8. On the next page Mr. Ameer Ali puts the matter thus:
The author of the Multeka (Ibrahim Halebi) is more concise. He says "the law gives to the man primarily the power of dissolving the marriage, if the wife, by her indocility or her bad character, renders the married life unhappy; but in the absence of serious reasons, no Musalman can justify a divorce either in the eyes of the religion or the law.
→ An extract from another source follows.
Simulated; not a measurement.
{"formula": "LaGdN2", "space_group": "R-3m", "property": "relaxed structure and formation energy", "method": {"name": "r²SCAN", "program": "dft", "known_error": "On compounds other than oxides and halides in our tests, it missed measured formation enthalpies by 0.06 eV per atom and volumes by 1.6% on average. Its competing phases and elements may have used any of our builds. Put on one zero, their energies agreed within 0.13 meV per atom in nine of ten, but about one magnetic run in fifty ended in another state."}, "notes": ["A learned potential took the relaxation's first steps, and DFT finished it. No distortion of lower symmetry was looked for, except any that an order of spins or orbitals brings, so the crystal may be unstable against one.", "The hull is built from a list of measured and predicted phases of these elements, in the same method. Most of those were relaxed by a learned potential and then loosely by DFT, which in a few left the potential's cell as it was.", "The formation energy is relative to double hcp La, ferromagnetic hcp Gd and N₂ molecules.", "The relaxed crystal is itself among the listed phases, one from the Materials Project.", "Its gap is called direct or indirect in the zone of the magnetic cell, which is twice as large as the crystal's primitive cell and folds its bands.", "r²SCAN can choose the wrong magnetic order, or give one to a crystal that really has none."], "caution": "Some of these results are doubtful; see the notes after them.", "values": {"formation_energy_eV_per_atom": -1.62, "energy_above_hull_meV_per_atom": 35, "cohesive_energy_eV_per_atom": 6.0, "band_gap_eV": 0.47, "gap_is_direct": true, "least_direct_gap_eV": 0.47, "density_g_per_cm3": 7.92, "volume_Å3_per_atom": 16.98, "magnetic_order": "antiferromagnetic", "kind_of_order_is_decided_in_this_method": false, "net_moment_μB_per_formula_unit": 0.0, "dimensions_of_bonding": 3, "is_polar": false, "nearest_neighbours_Å": {"Gd–N": 2.53, "La–N": 2.61}, "neighbours": {"La": "6 N at 2.61 Å, 6 La at 3.63 Å and 6 Gd at 3.64 Å [LaN₆ octahedron]", "Gd": "6 N at 2.53 Å, 6 Gd at 3.63 Å and 6 La at 3.64 Å [GdN₆ octahedron]", "N": "3 Gd at 2.53 Å and 3 La at 2.61 Å"}, "lowest_mixture_of_other_formulas": [{"formula": "GdN", "space_group": "Fm-3m", "share_of_atoms": 0.5, "formation_energy_eV_per_atom": -1.779, "structure_is_from": "the Materials Project"}, {"formula": "LaN", "space_group": "I4mm", "share_of_atoms": 0.5, "formation_energy_eV_per_atom": -1.531, "structure_is_from": "our own calculations"}], "energy_above_that_mixture_meV_per_atom": 35}, "structure": {"cell": {"a": 3.629, "c": 17.873}, "sites": [["La", "3a", 0, 0, 0], ["Gd", "3b", 0, 0, 0.5], ["N", "6c", 0, 0, 0.2459]], "relaxed_in": "r²SCAN", "before_relaxation": {"source": "a calculated one from the Materials Project", "space_group": "R-3m", "cell": {"a": 3.638, "c": 17.891}, "sites": [["La", "3a", 0, 0, 0], ["Gd", "3b", 0, 0, 0.5], ["N", "6c", 0, 0, 0.2461]]}}, "notes_on_the_results": {"notes": ["Through its 6 N, La shares edges with 6 La and 6 Gd, and corners with 6 Gd. Through its 6 N, Gd shares edges with 6 La and 6 Gd, and corners with 6 La.", "The LaN in the mixture lies 12 meV per atom below a measured form, which is in space group Fm-3m (COD 1537959).", "Learned potentials relaxed some other structures of this formula and put them higher, and DFT didn't calculate them, so one may still be lower. The nearest is in space group P4/mmm, and is estimated to lie about 30 meV per atom higher.", "The magnetic order is undecided, since the lowest states are too close to rank with confidence.", "In r²SCAN, a gap as narrow as this crystal's is often half the real one, or less."]}, "run_times": {"relaxation_and_ground_state": ["r²SCAN single point, 8 runs (spin-polarised): from 4 s (4 atoms, 196 k-points) to 29 s (8 atoms, 338 k-points) on 4 vCPUs, summing to 85 s.", "r²SCAN single point, 5 runs (16 atoms, spin-polarised): from 12 s (64 k-points, light settings) to 19 s (144 k-points) on 16 vCPUs (Intel Xeon), summing to 74 s.", "r²SCAN relaxation (4 atoms, 256 k-points, spin-polarised, 5 steps): 21 s on 4 vCPUs (Intel Xeon).", "r²SCAN single point with band energies (8 atoms, 338 k-points, bands at 112 k-points, spin-polarised): 16 s on 16 vCPUs (Intel Xeon).", "r²SCAN single point with band energies (8 atoms, 338 k-points, bands at 8 k-points, spin-polarised): 10 s on 4 vCPUs (AMD EPYC).", "Together these used 32 vCPU-minutes."]}}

If he abandon his wife or put her away from simple caprice, he draws upon himself the divine anger, for 'the curse of God,' said the Prophet, 'rests on him who repudiates his wife capriciously'.
10. No doubt, in normal cases of Mahomedan marriages, those who are acting on behalf of the bride are careful to see that she is properly protected against capriciousness on the part of the husband in giving talak by adequate provision for the payment of a large sum by way of dower, that is to say, care is taken to ensure that what Mr. Macnaghten calls "the temporal impediments" shall be a real obstacle in the way of a husband acting arbitrarily or unfairly. In the present instance however so far as the provision for dower is concerned, it cannot be said that it is "by no means trifling;" on the contrary, the amount stipulated for, namely, Rs. 201 was extremely trivial. Upon this question of whether talak can be given without any just cause or without assigning any reason the matter can be summed up in the words used by Batchelor, J., in the case of Sarabai v. Rabiabai [1905] 30 Bom 537, with reference to an analogous question, where he said "it is good in law, though bad in theology." I need only make reference to one or two decisions of the Courts on this point. In Asha Bibi v. Kadir Ibrahim Rowther [1909] 33 Mad 22, at p. 25 the Court consisting of Munro and Abdur Rahim, JJ., said:
The first question, which we have to decide is whether the absence of the wife makes the pronouncement of the talak void and inefficacious. In our opinion it does not. The point is dealt with in the book of Mr. Ameer Ali in Section 3, Ch. 12, where he says: 'It is not necessary for the husband himself to pronounce talak in the presence of the wife, but it is necessary that it should come to her knowledge.' The matter is also dealt with in Wilson's Digest at p. 164, but not so decisively. It also seems to be the opinion expressed in Nawab Abdur Rahman's Institutes of Mussalman Law. The matter has twice, as far as we are aware, been dealt with by the Courts; in the first place, in the case of Furzund Hossein v. Janu Bibee [1878] 4 Cal 588 and, secondly in the case of Sarabai v. Rabiabai [1905] 80 Bom 537. In the second of these cases a distinct opinion is expressed that it is not necessary for the wife to be present, when the talak is pronounced although this is an obiter inasmuch as that case dealt with a written instrument of divorce. In the previous Calcutta case, the matter is also dealt with and the point itself is not directly noticed, but talak was there pronounced in the absence of the wife, and it is significant that the case is not decided on that point, which it would have been, if it had been fatal to the effect of the divorce. We therefore hold that it is not necessary for the wife to be present when the talak is pronounced. It is necessary certainly for the purpose of dower that the fact of the pronouncement of talak should come to her notice.